CREATE TABLE [dbo].[StatsTest](
[col1] [int] NOT NULL, --can take values 1 and 2 only
[col2] [int] NOT NULL, --can take integer values from 1 to 4 only
[col3] [int] NOT NULL, --integer. it has not relevance just to ensure that each row is different
[col4] AS ((10)*[col1]+[col2]) --a computed column ensuring that if two rows have different values in col1 or col2 have different values in col4
) ON [PRIMARY]
Data
The data for the experiment is the following
col1 col2 col3 col4
1 1 1 11
1 2 2 12
1 2 3 12
1 3 4 13
1 3 5 13
1 3 6 13
1 4 7 14
1 4 8 14
1 4 9 14
1 4 10 14
2 1 11 21
2 1 12 21
2 1 13 21
2 1 14 21
2 2 15 22
2 2 16 22
2 2 17 22
2 3 18 23
2 3 19 23
2 4 20 24
Step 1: Filtering by col1
SELECT * FROM StatsTest WHERE col1=1
As expected the Query Optimizer guesses the exact number of rows.
Step 2: Filtering by col2
SELECT * FROM StatsTest WHERE col2=1
Again we have a perfect estimation.
Step 3: Filtering by col1 and col2
SELECT * FROM StatsTest WHERE col1=1 AND col2=1
Here the estimation is far from being close to the actual number of rows.
The problem is that the query analizer implicity assumes that col1 and col2 are independent but they are not.
Step 4: Filtering by col4
SELECT * FROM StatsTest WHERE col4 = 11
I can filter by col4 = 11 to get the same results as the query in Step 3, because col4 is a computed column and according to the way it has been defined col1 = 1 and col2 = 1 is equivalent to col4 = 11
Here, however, as expected the estimation is perfect.
Conclusion/Question
¿Is this artificial and inelegant solution the only available option to achieve accurate estimations when dealing with filtering by two or more not independent columns?
¿Is the computed column and the filter by the computed column estrictly neccesary for obtaining actual precision?
Example in sqlfiddle
Best Answer
Not true multi-dimensional histograms, no.
SQL Server does support "multi-column" statistics, but they only capture average density (correlation) information in addition to a histogram on the first named column.
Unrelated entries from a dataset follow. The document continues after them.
A fitted model's guesses for materials that may not exist (not simulated directly).

Q: What does ML-r2SCAN+U give for monoclinic NiCdNa₂F₆ (P2₁)?
A: The enthalpy of formation is -2.64 eV atom⁻¹.

Q: What does ML-r2SCAN give for rhombohedral In₃Ba₄Sb₂Te₂As (R32)?
A: The r2SCAN-calculated ε_inf is 9.7.

Q: What does ML-r2SCAN give for monoclinic Ni₄YbAs₂ (C2)?
A: The ħω_p is 2.12 eV.

Task: estimate the ML-r2SCAN+rVV10 result for Cr₂AlC(0001) [P6₃/mmc] on ZrW₂(100) [Fd-3m] (remark: this method failed a lab check).
Answer: work of separation per unit area 5.11 J m-2

Q: What does ML-r2SCAN+rVV10 give for silicon hafnium zirconium oxynitride glass (Hf/(Si+Hf+Zr) = 0.39, Zr/(Si+Hf+Zr) = 0.22, N/(N+O) = 0.1) (remark: a learned potential made the glass)?
A: The density is 5.83 g/cc.

Task: estimate the ML-RPBE result for the (001) orthorhombic PdTi₂Si₃ surface (Amm2).
Answer: DFT-RPBE adsorption energy E_ads of O -0.08 eV

Task: estimate the ML-r2SCAN result for trigonal RhLiSe₂ (P-3m1).
Answer: enthalpy of formation -0.86 eV atom⁻¹

Q: What does ML-r2SCAN give for YP3O9·3H2O (P-6)?
A: The ε_∞ is 2.46.

Task: estimate the ML-r2SCAN result for amorphous Hf67Al22Mg11 oxide (remark: a learned potential made the glass).
Answer: ε(0) 16.4

Q: What does ML-r2SCAN+rVV10 give for Zn-In-Ga-Sn-O glass (cation ratio Zn:In:Ga:Sn = 57:25:12:6) (remark: a learned potential made the glass)?
A: The formation energy per atom (E_form) is -1.69 eV atom⁻¹.

Task: estimate the ML-r2SCAN result for In-W-Sn-O glass (cation ratio In:W:Sn = 38:32:30) (remark: a learned potential made the glass).
Answer: ε(0) 14.2

Task: estimate the ML-r2SCAN result for cubic InB₇As₈ (F-43m).
Answer: static relative permittivity 10.9

Task: estimate the ML-r2SCAN result for the (010) surface of Ce2HfGeN5 (Cmc21).
Answer: vacuum work function 3.38 eV

Q: What does ML-r2SCAN, quasi-harmonic to first order give for V8Cr3Si2N2 (P21)?
A: The average linear CTE at 300 K (r2SCAN) is 7.3 ×10⁻⁶ K⁻¹.

Q: What does ML-r2SCAN give for the (210) cubic Ir₃ZrB surface (Pm-3m)?
A: The surface energy σ is 2.36 J m-2.

Task: estimate the ML-r2SCAN+rVV10 result for Cu₂GeS₃(010) [Cc] on Y₂SiO₅(20-1) [C2/c] (remark: this method failed a lab check).
Answer: work of separation per unit area 0.97 J m-2

Task: estimate the ML-r2SCAN+rVV10 result for Si₀.₄₆₅B₀.₅₃₅:H glass (29 at.% H, mass density 2.141 g cm⁻³) (remark: a learned potential made the glass).
Answer: formation energy per atom (E_form) 0.16 eV atom⁻¹

Task: estimate the ML-r2SCAN result for Ge₂₅.₄Si₈.₆B₅.₁O₃₁N₂₉.₈ glass (remark: a learned potential made the glass).
Answer: ε(0) 8.3

Q: What does ML-r2SCAN+rVV10 give for triclinic In₂Bi₂H₁₂C₇N₁₀ (P-1)?
A: The modulus of elasticity in shear is 7.8 GPa.

Q: What does ML-r2SCAN with HSE06's shift give for Nb-doped ZrO₂ glass (24 cation % Nb) (remark: a learned potential made the glass; this method failed a lab check)?
A: The estimated E_Tauc is 4.43 eV.

Q: What does ML-r2SCAN give for Ca₂₄.₂Ta₁₆.₈O₄₄.₂N₁₄.₇ glass (remark: a learned potential made the glass)?
A: The ε(0) is 15.8.

Task: estimate the ML-r2SCAN result for orthorhombic GaY₃S₆ (Cmc2₁) (remark: without LO-TO splitting).
Answer: highest phonon wavenumber at q = 0 (without LO–TO splitting) 380 cm^-1

Q: What does ML-r2SCAN give for tetragonal Nb₂YbLiO₆F (I-4m2)?
A: The estimated energy band gap is 0.00 eV.

Q: What does ML-r2SCAN give for rhombohedral Al₃Ga₃Zn (R3)?
A: The bulk modulus K is 72 GPa.

Task: estimate the ML-r2SCAN result for Ti10FeTe20PPd3Pt4 (P4/mmm).
Answer: bulk modulus K 65 GPa

Q: What does ML-r2SCAN with hybrid band edges give for a film of a-Ta₀.₆Si₀.₄O₂.₃ on 3C-SiC (remark: a learned potential made the glass; this method failed a lab check)?
A: The electron injection barrier is 1.72 eV.

Q: What does ML-r2SCAN give for rhombohedral Sc₃YSe₆ (R3)?
A: The r2SCAN-calculated ε_inf is 8.1.

Task: estimate the ML-r2SCAN result for the (001) surface of SrAg3Au (P21/m).
Answer: surface energy σ 0.76 J m-2

Q: What does ML-r2SCAN, quasi-harmonic to first order give for Ta3Au2C2 (R-3m)?
A: The average linear CTE at 300 K (r2SCAN) is 7.8 ×10⁻⁶ K⁻¹.

Task: estimate the ML-r2SCAN+rVV10 with HSE06 band edges result for Pb(111) on Sr-ended SrZrO3(101) (orthorhombic perovskite structure).
Answer: E_c − E_F at the interface 2.16 eV

Q: What does ML-HSE06 give for monoclinic Ga₂InP₃ (Cc)?
A: The estimated energy band gap is 2.12 eV.

Task: estimate the ML-r2SCAN result for cubic InLu₃S₆ (Ia-3) (temperature: 300).
Answer: average lattice thermal conductivity κ_L at 300 K without isotope scattering (Boltzmann transport equation, r2SCAN) 3.6 W/m·K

They are only useful for equality comparisons.
The average density information does not capture any detail, so you will get the same selectivity for any pair of values on a two-column statistics object. In some cases, multi-column statistics can be good enough, and better than nothing. Multi-column statistics are automatically built on multi-column indexes.
Depending on SQL Server version, you may also be able to make use of filtered indexes and filtered statistics:
Or you could build an indexed view (which can support indexes and statistics of its own). Indexed views are the mechanism behind the
DATE_CORRELATION_OPTIMIZATION
database setting, a little-used feature for inter-table correlations, but which applies to the spirit of the question.It is not the only method. In addition to the things already mentioned, you could also specify the exact textual definition of the computed column and the optimizer will generally match it to statistics on the computed column.
There are also trace flags that change the assumptions made about multi-column correlations. Also, the default correlation assumption in SQL Server 2014 (with the new cardinality estimator enabled) is changed from Independence to Exponential Backoff (more details here and here). Ultimately, this is just a different assumption though. It will be better in many cases, and worse in others.
Exact precision in cardinality estimation is not always needed to obtain a good execution plan. There is always a trade-off between generating a plan that can be reused for different parameter values, and a plan that is optimal for a specific execution, but not reused.